Student Theses - Details

Own Voice Estimation for Hearables using Sensor Fusion and Speech Enhancement Techniques

Supervisor:  Christoph Weyer, Johannes Fabry

Area: Sensor Fusion, Speech Enhancement

Tools: Matlab, Python, Estimation Theory, Signal Processing, Adaptive Filters

Categories: Bachelor Thesis, Master Thesis

Status: Open


In recent years, wireless bluetooth earbuds finally arrived at market for consumer electronics. These so called hearables have the potential to improve the hearing and listening experience of the wearer. The possibilities include selective listening, augmented reality, active noise cancellation and many more. However, these features require a multitude of different algorithms to be employed in real time in a computation and power constrained environment, thus posing challenging signal processing problems.

For multiple applications of hearables, a reliable estimate of the user's own voice is of great importance. This includes improved sound quality during phone calls, better speech recognition, but also a more natural perception of one's own voice while using the hearable, utilizing active occlusion cancellation.

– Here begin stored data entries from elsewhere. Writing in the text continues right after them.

Simulation summary

[transition-state theory on rev-vdW-DF2//r²SCAN+rVV10] amorphous SiO2 with 4.1×10¹⁴ OH/cm², reaction O-H* + Ru(cymene)(chd) → O-Ru(chd)(cymene·H)* (Ru(cymene)(chd) = (1,3-cyclohexadiene)(p-cymene)ruthenium) at a full inhibitor layer of acetic acid (bound by AcOH + OH* → C2H3O2* + H2O; 3.4 per nm²), 10 Pa gas pressure, 1.45 nm² cell (remark: not checked against measurements; an unconfirmed saddle; one patch of a glass that a learned potential made; the product can fall back, so it assumes a further step that takes 1 s; the slab has a lower form; with estimated vibrations): lg(r_net / s⁻¹) per site, competing pathways excluded, T = 150 °C = -33.9, lg(r_net / s⁻¹) per site, competing pathways excluded, T = 250 °C = -30.6, lg(r_net / s⁻¹) per site, competing pathways excluded, T = 350 °C = -28.3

{"formula": "amorphous InGaZnO₄ (a-InGaZnO₄)", "case": "O atom (of a hydroxyl; neighbours Zn at 2.04 Å (which has 3 O), Ga at 2.06 Å (5 O), Ga at 2.20 Å (5 O); H at 0.977 Å; 0.98 Å from the defect) at interstitial H (charge -1; as a hydroxyl; nearest metals Ga at 2.2 Å, Zn at 2.4 Å, Ga at 2.4 Å, In at 2.9 Å and Ga at 3.0 Å)", "xc": "r²SCAN", "remark": "not checked against measurements; a learned potential made the glass; metals trap two of the electrons, and in HSE06 such forms are almost never as stable as charge +1; includes a lasting rearrangement of the glass; without the cell's charged background, about 0.2 eV higher per unit of positive charge; with the core hole its sign may differ", "initial-state chemical shift of the O 1s binding energy from its mean in the defect-free film [eV]": 0.31, "change in the atom's initial-state O 1s binding energy on introducing the defect [eV]": 0.72}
Within r²SCAN, triclinic Ba2 F20 Mo1 Zr3 (P1, triclinic) (remark: the magnetic order is undecided) is found to have a maximum magnetic moment on an individual atom of 1.07 Bohr magnetons, a magnetisation μ$_{0M}$ of 0.06 T and a magnetic energy difference ΔE = E$_{other}$ − E$_{FM}$ (lowest-energy other order) of 0.0 meV per magnetic atom.
Within r²SCAN+U, HfV2O6 (Pbcn) is found to have a maximum magnetic moment on an individual atom of 0.78 Bohr magnetons, a magnetisation μ$_{0M}$ of 0.25 T and a magnetic energy difference ΔE = E$_{other}$ − E$_{FM}$ (lowest-energy other order) of 1 meV per magnetic atom.
Within rev-vdW-DF2, orthorhombic Ba4 In1 O1 (Cmcm, orthorhombic) (remark: the magnetic order is undecided) is found to have a maximum magnetic moment on an individual atom of 0.05 Bohr magnetons, a magnetisation μ$_{0M}$ of 0.06 T and a modulus of the electron spin polarization P(E$_F$) of 28 %.
Within r²SCAN+rVV10, monoclinic FeAsO4 (P21/c) is found to have a maximum magnetic moment on an individual atom of 3.79 Bohr magnetons, a magnetisation μ$_{0M}$ of 0.00 T and a magnetic energy difference ΔE = E$_{other}$ − E$_{FM}$ (lowest-energy other order) of -49 meV per magnetic atom. Experiment gives FeAsO4 (P21/c) an ordered moment of 4.01 μB (for Fe, 4.2 K, time-of-flight neutron powder diffraction).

Compound & Space group & experiment & Method & Remark & Longitudinal wave velocity of the polycrystalline aggregate [km/s] & Polycrystalline transverse sound velocity [km/s] & Debye temperature from elastic constants [K] \\
\hline
ScAgIn2 & Fm-3m & - & hybrid DFT (HSE06) & - & 3.517 & 1.604 & 193.8 \\
tetragonal AlAuS$_2$ & P4$_2$/m & - & rev-vdW-DF2 & - & 2.460 & 1.399 & 158.0 \\
wurtzite InP & - & InP (F-43m): longitudinal speed of sound 5.13 km/s; InP (zincblende, F-43m): transverse speed of sound 3.1 km/s (300 K), Debye temperature 424 K (200 K, calorimetric) & DFT (r2SCAN) & - & 4.902 & 2.699 & 303.3 \\
monoclinic Al$_2$Li$_2$Te$_3$Se & C2 & - & DFT-PBEsol & - & 3.548 & 1.852 & 203.9 \\
orthorhombic Al$_2$Ga$_2$P$_3$Sb & Cmm2 & - & HISS & - & 6.319 & 3.670 & 432.0 \\
monoclinic Sn$_5$SiC$_6$ & Cm & - & DFT (r2SCAN) & - & 6.090 & 3.574 & 474.4 \\
K3RbPd2H4 & Amm2 & - & DFT-PBEsol & - & 3.051 & 1.713 & 206.3 \\
RuCu7 & Fm-3m & - & PET-OMat-S (machine-learned potential) & - & 4.858 & 2.282 & 332.1 \\
cubic ScLuLa$_6$O$_2$ & Fm-3m & - & MACE-MPA-0 (machine-learned potential) & - & 3.757 & 2.115 & 233.0 \\
cubic VRbN$_2$ & Fd-3m & - & rev-vdW-DF2 & - & 6.399 & 3.123 & 399.8 \\
La3GaO & Pm-3m & - & SevenNet-l3i5 (machine-learned potential) & - & 3.636 & 1.689 & 191.8 \\
cubic Pd$_2$CsH & Fd-3m & - & MACE-MPA-0 (machine-learned potential) & - & 3.245 & 1.423 & 178.2 \\
MnFe3 & Pm-3m & - & DFT-PBEsol & doubtful & 7.775 & 4.410 & 678.3 \\
KRbTe & F-43m & - & PET-OMAD-S (machine-learned potential) & - & 2.615 & 1.445 & 132.6 \\
In2GaAlSbP3 & Pm & - & PET-OMAD-S (machine-learned potential) & - & 4.795 & 2.592 & 295.9 \\
orthorhombic Sn$_2$Cu$_3$Rh$_6$Si & Immm & - & DFT-PBEsol & - & 5.399 & 2.612 & 365.3 \\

DFT results

HfPt<sub>3</sub>S<sub>8</sub> (P-3m1, No. 164) by rVV10 → electron effective mass m* 0.60 m₀
In2AuAlSb2P2 (P1) by optB86b-vdW → electron effective mass m* 0.09 m₀
Pb2ZnO2Cl2 (C2/m) by LDA → electron effective mass m* 0.40 m₀
BaSr<sub>4</sub>N<sub>2</sub>Te<sub>2</sub> (C2/m, No. 12) by PBEsol+D3 (remark: doubtful: it relaxed to a cell whose proportions differ from the given one's by over 8%) → electron effective mass m* 0.21 m₀
YInSe<sub>2</sub>S (Cc, No. 9) by PBEsol → electron effective mass m* 0.29 m₀
CsMgAuSe2 (P2/c) by r2SCAN+D3(BJ)+SOC → electron effective mass m* 0.39 m₀
Cs2AuI (Fm-3m) by r2SCAN → electron effective mass m* 0.40 m₀
Rb<sub>4</sub>AuI<sub>2</sub>Cl (P2/m, No. 10) by MGGAC (remark: doubtful) → electron effective mass m* 0.86 m₀
BaCd<sub>2</sub>C<sub>3</sub>N<sub>6</sub> (C2/m, No. 12) by LDA (remark: doubtful) → electron effective mass m* 0.69 m₀
MgLu2SiO6 (R-3) by r2SCAN+D3(BJ) → electron effective mass m* 0.44 m₀
Sn₄SSeTe₂ (Pm) by HLE17 → electron effective mass m* 0.36 m₀
BaLa<sub>2</sub>O<sub>4</sub> (Fd-3m, No. 227) by r2SCAN+D3(BJ)-ATM → electron effective mass m* 0.52 m₀
Mg<sub>3</sub>HgS<sub>4</sub> (P-43m, No. 215) by PBEsol+D3(BJ) → electron effective mass m* 0.20 m₀
Mg<sub>6</sub>SSe<sub>2</sub>Te<sub>3</sub> (Pm, No. 6) by LDA → electron effective mass m* 0.19 m₀
Cs<sub>2</sub>SnGeF<sub>2</sub>Br<sub>4</sub> (Pm, No. 6) by vdW-DF2 → electron effective mass m* 0.73 m₀
Na2AgBi (Cmcm) by rev-vdW-DF2 → electron effective mass m* 0.14 m₀
MgZn4SSe4 (R3m) by r2SCAN+SOC → electron effective mass m* 0.16 m₀
Na<sub>3</sub>BiS<sub>4</sub> (I-42m, No. 121) by PBEsol+D3 → electron effective mass m* 0.55 m₀
LaTlSSe (P-6m2, No. 187) by r2SCAN+rVV10 → electron effective mass m* 1.03 m₀
Na<sub>2</sub>HfI<sub>6</sub> (R-3, No. 148) by r2SCAN+D3(BJ) (remark: doubtful) → electron effective mass m* 1.65 m₀
BaSrC4 (P-1) by PBEsol → electron effective mass m* 0.54 m₀
LiTi<sub>2</sub>IO<sub>6</sub> (R3, No. 146) by r2SCAN → electron effective mass m* 1.20 m₀
NaCaHgSb (F-43m) by r2SCAN+rVV10 → electron effective mass m* 0.18 m₀
LiCuInAlSe<sub>4</sub> (I-4, No. 82) by r2SCAN → electron effective mass m* 0.20 m₀
BaCaBiBr (R-3m) by PBEsol → electron effective mass m* 0.64 m₀
AgCoSeS (Cm, No. 8) by r2SCAN+rVV10 (remark: doubtful: the gap is so narrow that the bands may be inverted) → electron effective mass m* 0.38 m₀
NaTaO<sub>2</sub> (P6<sub>3</sub>/mmc, No. 194) by r2SCAN → electron effective mass m* 1.15 m₀
Rb<sub>3</sub>K<sub>2</sub>AgBi<sub>2</sub> (R-3m, No. 166) by PBEsol (remark: doubtful: the gap is so narrow that the bands may be inverted) → electron effective mass m* 0.11 m₀
NaKSeS (P3m1) by LDA → electron effective mass m* 0.27 m₀
LuScGe2O7 (C2) by r2SCAN+rVV10 → electron effective mass m* 0.45 m₀
NaRhTe<sub>2</sub> (P-3m1, No. 164) by r2SCAN → electron effective mass m* 0.23 m₀
Rb<sub>3</sub>TaTe<sub>2</sub>Po<sub>2</sub> (Fmm2, No. 42) by r2SCAN → electron effective mass m* 0.90 m₀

Simulation summary

HSE06 hybrid DFT predicts that a neutral O vacancy in H6Cu3NiO6Cl2 [R-3m] (36-atom cell, from the pure elements) has a formation energy of 4.49 eV.

DFT (PBEsol) gives a neutral Al-site vacancy in Al<sub>3</sub>CuNiPt<sub>3</sub> [No. 146] (32-atom cell, from the pure elements) a formation energy of 2.86 eV.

First-principles data

| crystal | space group | system | functional | result | observed |
|---|---|---|---|---|---|
| hafnium tungsten vanadium carbide HfWVC₃ | P3m1 | - | PET-OMAD-S (machine-learned potential) | Hill shear modulus 177.5 GPa; Hill-averaged Young's modulus 442.1 GPa; c11 516.0 GPa; c12 163.4 GPa; c13 192.1 GPa; c33 478.3 GPa | - |
| delafossite AgInO₂ | R3̄m | P = 4 GPa | DFT (PBEsol) | Hill shear modulus 28.47 GPa; Hill-averaged Young's modulus 80.10 GPa; c11 191.0 GPa; c12 87.72 GPa; c13 108.0 GPa | - |
| TlBiTe2 | R-3m | - | DFT (PBEsol) | Hill shear modulus 20.95 GPa; Hill-averaged Young's modulus 52.40 GPa; c11 68.61 GPa; c12 17.00 GPa; c13 26.03 GPa | - |
| B1 CaS | - | - | r2SCAN meta-GGA | Hill shear modulus 42.91 GPa; Hill-averaged Young's modulus 104.4 GPa; c11 136.8 GPa; c12 23.55 GPa; c44 35.60 GPa | - |
| Li2CuSn | F-43m | - | PET-OMat-S (machine-learned potential) | Hill shear modulus 32.38 GPa; Hill-averaged Young's modulus 81.02 GPa; c11 74.19 GPa; c12 44.31 GPa; c44 53.99 GPa; Poisson's ratio νH in the Hill approximation 0.251 | - |
| intermetallic RuAl₂ | I4/mmm | - | PET-OMAD-S (machine-learned potential) | Hill shear modulus 108.9 GPa; Hill-averaged Young's modulus 268.3 GPa; largest normal-mode wavenumber at the simulation cell's Brillouin-zone center 430.2 cm⁻¹; Poisson's ratio νH in the Hill approximation 0.232; polycrystalline longitudinal sound velocity 7.046 km s⁻¹; isotropic aggregate VS 4.164 km s⁻¹ | - |
| rock-salt BaO | Fm3̄m | - | DFT (PBEsol) | Hill shear modulus 37.65 GPa; Hill-averaged Young's modulus 97.32 GPa; c11 136.1 GPa; c12 49.12 GPa; c44 34.19 GPa | shear modulus = 36.7 GPa, C11 = 125.7 GPa (single crystal, 293 K, ultrasonic), C12 = 48.1 GPa (single crystal, 293 K, ultrasonic), C44 = 34.4 GPa (rocksalt) |
| body-centered cubic W | - | - | DFT (PBE) | Hill shear modulus 144.6 GPa; Hill-averaged Young's modulus 375.9 GPa; c11 527.6 GPa; c12 206.2 GPa; c44 134.7 GPa; largest normal-mode wavenumber at the simulation cell's Brillouin-zone center 174.7 cm⁻¹ | shear modulus = 160.6 GPa (293 K), Young's modulus = 411 GPa (bcc), C11 = 502 GPa (single crystal, 298 K), C12 = 204.37 GPa (cubic, single crystal, 297 K), C44 = 151.4 GPa (cubic, single crystal, 293 K) |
DFT results

| Crystal | Theory | Thermodynamic trap depth for the first electron [eV] | Optical depth of the first trapped electron [eV] | Effective U [eV] | E_bind [eV] |
|---|---|---|---|---|---|
| vacant triply coordinated oxygen site next to one Ta and one La atom in HfO2 with Δμ(O) set to −1 eV | r2SCAN (Freysoldt) | 1.78 | 2.97 | 0.428 | 1.36 |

To achieve good own voice estimation, multiple signals from the hearable can be used. To combine these signals of, possibly, different modalities, is a problem from the area of sensor fusion, which lies at the intersection of signal processing and estimation theory.

In this thesis, the problem shall be tackled using classical signal processing methods. Possible approaches include model based sensor fusion utilizing a Kalman or particle filter, or other adaptive filtering methods mainly known from the field of speech enhancement. Also, beamforming techniques could be applied.

As part of this thesis, different approaches shall be researched and analyzed for their suitability to solve the own voice estimation problem. One or multiple promising approaches shall be implemented. Thereafter, their performance shall be systematically evaluated based on real world example signals. The analysis should reflect the importance of computational constraints of the hearable platform.